(DOCUMENT EXTRACT begins)

DETROIT, MI - SEPTEMBER 04: Ruins at the abandoned Packard Automotive Plant are seen on September 4, 2013 in Detroit, Michigan. The Packard Plant was a 3.5 million square foot car manufacturing plant built completed in 1911. Major operations ceased in 1958, though the plant was used in a limited capacity until the 1990s, with outer buildings used through the mid 2000s. Since then the buildings have fallen into disrepair - they are now used mostly for graffitti artists and scavengers. Detroit has an astonishing 78,000 abandoned buildings across its 142 square miles. Last month the city declared bankruptcy, the largest municipality to ever do so in the United States. Credit: Getty Images

For residents of Detroit, the sight of the old Packard plant is unmistakable. What once was a bustling 3,500,000-square-foot factory producing luxury cars now sits empty and crumbling -- a metaphoric symbol of the Motor City itself.

(Image: Getty Images)

But Dr. Jill Van Horn of Ennis, Texas, hopes to turn things around for the better.  On Friday, the property rights of the old Packard plant went to Van Horn who won the property tax foreclosure auction with a bid of $6,038,000.  According to the Detroit Free Press, Van Horn plans to start the factory up again to produce modular homes.

(DOCUMENT EXTRACT ends)

*TASK INSTRUCTIONS*
Answer these from the article on the Packard plant.
(a) In what year did major operations at the plant cease?
(b) How many abandoned buildings does Detroit have, according to the article?
(c) What was the amount of the bid that won the property tax foreclosure auction?

(EXTRACTED MATERIAL begins)

First-principles data

Task: estimate the GW (G₀W₀@LDA) result for rutile MgF₂ (rutile-type starting structure).
Answer: computed bandgap energy 12.15 eV
As measured, MgF2 (P42/mnm) has an optical gap of 11.8 eV (single crystal, approximate one-photon absorption edge).

Task: estimate the PBE+D3(BJ) result for VSSe [#164].
Answer: computed bandgap energy 0.00 eV

Q: What does r2SCAN give for SrCaHfAlO₆ [#216]?
A: The computed bandgap energy is 0.00 eV.

Task: estimate the HSEsol result for CuGaSTe [I212121].
Answer: computed bandgap energy 1.10 eV

Q: What does HSE06 give for Ga₃AlN₄ [#156]?
A: The computed bandgap energy is 3.63 eV.
As measured, Al0.25Ga0.75N (alloy, amorphous) has an optical gap of 4.1 eV (film, from transmission cutoff near 300 nm, UV-visible transmission).

Task: estimate the PBEsol result for Sr₃Zr₃In₂N₂ [#115] (+2.4% biaxial strain in (001), no Poisson relaxation).
Answer: computed bandgap energy 0.00 eV

Task: estimate the PW91 result for ZrMoCS [#187].
Answer: computed bandgap energy 0.00 eV

Q: What does GW (G₀W₀@PBE) give for fluoroperovskite CsCaF₃ (under +3.38% shear between [110] and [001])?
A: The computed bandgap energy is 10.47 eV.

Task: estimate the HSE06 result for Ba₄Ti₂PtO₁₀ [#64] (uniaxial [010] strain of +3%, laterally clamped).
Answer: computed bandgap energy 3.67 eV

Q: What does rev-vdW-DF2 give for Sb4PI [P4mm]?
A: The computed bandgap energy is 0.00 eV.

Q: What does HSE06 give for CuAu-ordered GaAlN₂ [#115] (-1% strain applied along the [001] axis)?
A: The computed bandgap energy is 4.17 eV.

Q: What does AM05 give for Hg₂ZnSTe₂ [#156] (in the Cd₂ZnSTe₂ lattice)?
A: The computed bandgap energy is 0.00 eV.

Q: What does B3PW91 give for WMoSTe₃ [#156] (+1.2% strain applied along the [11̄00] axis) (remark: doubtful: the step to a band edge, which was taken from another method's bands, may not hold here)?
A: The computed bandgap energy is 0.92 eV.

Task: estimate the PBE+D3(BJ) result for WTaSeTe₃ [#6].
Answer: computed bandgap energy 0.00 eV

Task: estimate the PBEsol result for Ga₂AlP₃ [#119] (+1.5% biaxial strain in (001), no Poisson relaxation).
Answer: computed bandgap energy 1.45 eV

Task: estimate the PBEsol result for Hf₂TiGeO₈ [#3].
Answer: computed bandgap energy 3.07 eV

Task: estimate the LDA result for Cd2ZnS3 [I-4m2] (+1% uniaxial strain along [100]).
Answer: computed bandgap energy 0.99 eV

Task: estimate the HSE06 result for a 2D form of ScTe₃.
Answer: computed bandgap energy 0.00 eV

Q: What does r2SCAN give for rock-salt InN [Fm-3m] (on the lattice of ZrN)?
A: The computed bandgap energy is 0.79 eV.
Experimentally, unstrained InN (P63mc) has a band gap of 0.7 eV (photoluminescence).

Q: What does mBJ give for KLi₂AuO₂ [#107] (+1% strain applied along the [110] axis)?
A: The computed bandgap energy is 3.99 eV.

Q: What does LDA give for IrRhNiAl₃ [#156]?
A: The computed bandgap energy is 0.00 eV.

Q: What does LDA give for WNb₂CrN₄ [#164] (remark: not the ground state)?
A: The computed bandgap energy is 0.00 eV.

Task: estimate the HSE06 result for wurtzite GeC [P63mc].
Answer: computed bandgap energy 3.23 eV

Task: estimate the GW (G₀W₀@PBE) result for Ca₂AsCl [#156].
Answer: computed bandgap energy 2.56 eV

Q: What does PBEsol give for GeSi₇ [#8] ((001)-plane biaxial strain: +3.6%)?
A: The computed bandgap energy is 0.00 eV.

Q: What does HSE03 give for SnO₂ [#137]?
A: The computed bandgap energy is 2.33 eV.
In the lab, SnO2 (P42/mnm) shows a band gap of 3.7 eV (n-type).

Q: What does HSE06 give for Mg2Si [Fm-3m]?
A: The computed bandgap energy is 0.58 eV.
Measurements on Mg2Si (Fm-3m) find a band gap of 0.77 eV (extrapolated to 0 K).

Task: estimate the HSE06 result for ScAl₂N₃ [#156].
Answer: computed bandgap energy 4.18 eV

Task: estimate the HSE06@PBE result for β-Si₃N₄ (uniaxial [0001] strain of +2.4%, laterally clamped).
Answer: computed bandgap energy 5.22 eV
As measured, unstrained Si3N4 (amorphous) has a band gap of 5.0 eV (298 K).

Q: What does GW (G₀W₀@PBE) give for CPb₂O₆ [#5]?
A: The computed bandgap energy is 0.62 eV.

Task: estimate the r2SCAN+rVV10 result for BaSr₂Sn₃O₉ [#123].
Answer: computed bandgap energy 1.90 eV

Q: What does TPSS give for ZnSiN₂ [#156]?
A: The computed bandgap energy is 0.75 eV.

(EXTRACTED MATERIAL ends)

*ANSWER*
(a) 1958
(b) 78,000
(c) $6,038,000